> _Page text_:
Union and Intersect in Django

Union and Intersect in Django - python

class Tag(models.Model):
name = models.CharField(maxlength=100)
class Blog(models.Model):
name = models.CharField(maxlength=100)
tags = models.ManyToManyField(Tag)
Simple models just to ask my question.
I wonder how can i query blogs using tags in two different ways.
Blog entries that are tagged with "tag1" or "tag2":
Blog.objects.filter(tags_in=[1,2]).distinct()
Blog objects that are tagged with "tag1" and "tag2" : ?
Blog objects that are tagged with exactly "tag1" and "tag2" and nothing else : ??
Tag and Blog is just used for an example.

You could use Q objects for #1:
# Blogs who have either hockey or django tags.
from django.db.models import Q
Blog.objects.filter(
Q(tags__name__iexact='hockey') | Q(tags__name__iexact='django')
)
Unions and intersections, I believe, are a bit outside the scope of the Django ORM, but its possible to to these. The following examples are from a Django application called called django-tagging that provides the functionality. Line 346 of models.py:
For part two, you're looking for a union of two queries, basically
def get_union_by_model(self, queryset_or_model, tags):
"""

> _Exercise objective_:
Use the forum thread on union and intersect in Django to answer these questions.
(a) What maxlength is given for the name field in the Tag model?
(b) Which two tag names appear in the code that uses Q objects?
(c) Which line of models.py does the thread cite?

> _Extracted information_:

# Surrogate-model predictions for possibly hypothetical materials

ML-r2SCAN+rVV10 predicts that orthorhombic ordered GaAs0.75P0.25 (Pmm2) (at 300 K) has a lattice thermal conductivity along [001] of 36 W/(m K). ML-DFT (r2SCAN) predicts that rhombohedral ordered Mg2Sn0.5Ge0.5 (R-3m) (at 300 K) has a lattice thermal conductivity along [001] of 5.0 W/(m K). ML-DFT (r2SCAN) gives hexagonal Cl2 F12 Ra7 (P-6) (at 300 K) a lattice thermal conductivity along [001] of 1.32 W/(m K). ML-r2SCAN+rVV10 gives monoclinic Ba1 In2 Se4 (P21) (at 300 K) a lattice thermal conductivity along [001] of 1.06 W/(m K).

Properties predicted by machine learning for real and hypothetical materials:

crystal; space group; functional; birefringence (λ = 589 nm)
rubidium strontium chloride Rb2SrCl4; Pbam, No. 55; ML-r²SCAN+rVV10 shifted to the HSE06 gap; 0.0090
BaReI2Cl4; P-1, No. 2; ML-r²SCAN+rVV10 shifted to the HSE06 gap; 0.33
Ra3TeS2; Fdd2, No. 43; ML-r²SCAN+rVV10 shifted to the HSE06 gap; 0.0100
C5H7P3OS2; P-1, No. 2; ML-r²SCAN+rVV10 shifted to the HSE06 gap; 0.26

Within ML-r²SCAN, the (100) surface plane of calcium lutetium oxide CaLu2O4 in Pnma, orthorhombic (from the bulk band edges) is found to have a VBM depth below vacuum of 4.32 eV.
Within ML-r2SCAN+rVV10 with HSE06 band edges, the Ba4As2O (001)/BaCu2O2 (001) heterojunction is found to have a valence band lineup (Ba4As2O measured from BaCu2O2) of 1.40 eV.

# Values estimated by a neural network for materials that may not exist (not simulated directly)

We ran ML-r²SCAN+rVV10 on a film of YMg(110) on Cs2ZrCl6(100) (remark: this method failed a lab check) and found that its work of separation is 0.23 J m-2. We ran ML-HSE06 on Zr3PdO4S4 [#99] and found that its formation energy is -2.19 eV per atom. We ran ML-r²SCAN on Sr14In15B5Se4 [#143] and found that its bulk modulus is 38.6 GPa. We ran ML-r²SCAN+U+rVV10 on ZrTi2O5 [C2/c] and found that its CBM effective mass is 2.35 m0.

# Neural-network predictions for possibly hypothetical materials

We ran ML-DFT-r2SCAN on Be$_5$Pd$_2$Rh$_4$ (space group I4/mmm) and found that its compression modulus is 208 GPa.

We ran ML-r2SCAN+rVV10 on Hf$_7$Ca$_2$O$_{16}$ (space group R$\bar{3}$) and found that its compression modulus is 202 GPa.

When K$_2$Mg$_8$Cd$_{17}$Sb$_8$Pt$_{10}$ (space group R3m) is calculated with ML-DFT-r2SCAN, the compression modulus is 69 GPa.

We ran ML-DFT-r2SCAN on Bi$_6$Pa$_3$As$_{10}$N$_{25}$ (space group P$\bar{4}$2$_1$m) and found that its compression modulus is 89 GPa.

| compound | space group | case | functional | remark | result |
|---|---|---|---|---|---|
| BaZn$_2$Si$_2$O$_7$ | Cmcm | $\mathrm{K_{Ba}}$ center | ML-DD-RSH-CAM | further charges may be stable | transition level above valence band (0/-1) 2.12 eV |
| Li$_3$LuZrO$_5$ | Cm | - | ML-DFT (r2SCAN) | - | predicted band gap 4.63 eV |
| Ti$_3$AlC$_2$/H-terminated diamond(110) Schottky junction | - | - | ML-r2SCAN with HSE06 band edges | this method failed a lab check | electron barrier 4.91 eV |
| La$_2$Rh$_4$Sn$_3$ | Cmce | - | ML-DFT (r2SCAN) | - | predicted band gap 0.00 eV |
| PdSn$_3$/O-terminated diamond(001) Schottky junction | - | - | ML-r2SCAN with HSE06 band edges | this method failed a lab check | electron barrier 3.42 eV |
| Ba$_5$Sb$_2$O$_{10}$ | Cmc2$_1$ | $\mathrm{K_{Ba}}$ center | ML-DD-RSH-CAM | further charges may be stable | transition level above valence band (0/-1) 2.07 eV |
| GaRh$_2$ | Fd$\bar{3}$m | - | ML-DFT (r2SCAN) | - | phonon-limited resistivity at 300 K 28.8 μΩ cm |
| La$_2$Fe$_2$Si(11$\bar{1}$) | C2/c | - | ML-DFT-LDA | - | work function 2.91 eV |
| W$_{23}$Rh$_{48}$Ge | Pm | neutral $\mathrm{V_{W}}$ center, in the tungsten-rich limit | ML-DFT (r2SCAN) | - | formation energy 1.19 eV |
| Mn | P4$_1$32 | dilute Sn solute | ML-DFT (r2SCAN) | - | heat of solution from its element -0.06 eV |
| La$_4$MnS$_7$ | Cm | - | ML-r2SCAN and HSE06 | - | static dielectric constant 25.2 |
| MgZnS2 | Pmc21 | interstitial H, in the growth that favours it most | ML-r2SCAN with HSE06 band edges | further charges may be stable | formation energy with Fermi level in mid gap 1.85 eV |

Properties predicted by machine learning for real and hypothetical materials:

When orthorhombic Al2Ga4O9 in #66 is calculated with ML-r2SCAN+rVV10, the G is 97 GPa. We ran ML-r2SCAN on monoclinic Ta2WO8 in #8 and found that its average electron effective mass is 0.93 m_e. We ran ML-r2SCAN+U+rVV10 on orthorhombic Ba8CaCdGa2Ru2V2O24 in #25 and found that its estimated bandgap is 0.39 eV. We ran ML-r2SCAN on monoclinic CaLaMnNbO6 in #4 and found that its G is 64 GPa. We ran ML-HSE06 on monoclinic nickel(II) chlorate (Ni(ClO3)2) in #14 and found that its estimated bandgap is 4.80 eV. When the Cu3Au(111)/single-layer PbI2 contact is calculated with ML-r2SCAN+rVV10, the unrelaxed work of separation W_sep is 0.39 J/m2. We ran ML-r2SCAN on cubic Sc4Ru7As6 (211) in #229 and found that its work function Φ is 4.02 eV. We ran ML-r2SCAN+U+rVV10 on orthorhombic tellurium(II) bromide (TeBr2) in #63 and found that its G is 8.1 GPa.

> _Solution_:
(a) The maxlength given for the name field is 100.
(b) The two tag names are "hockey" and "django".
(c) The thread cites line 346 of models.py.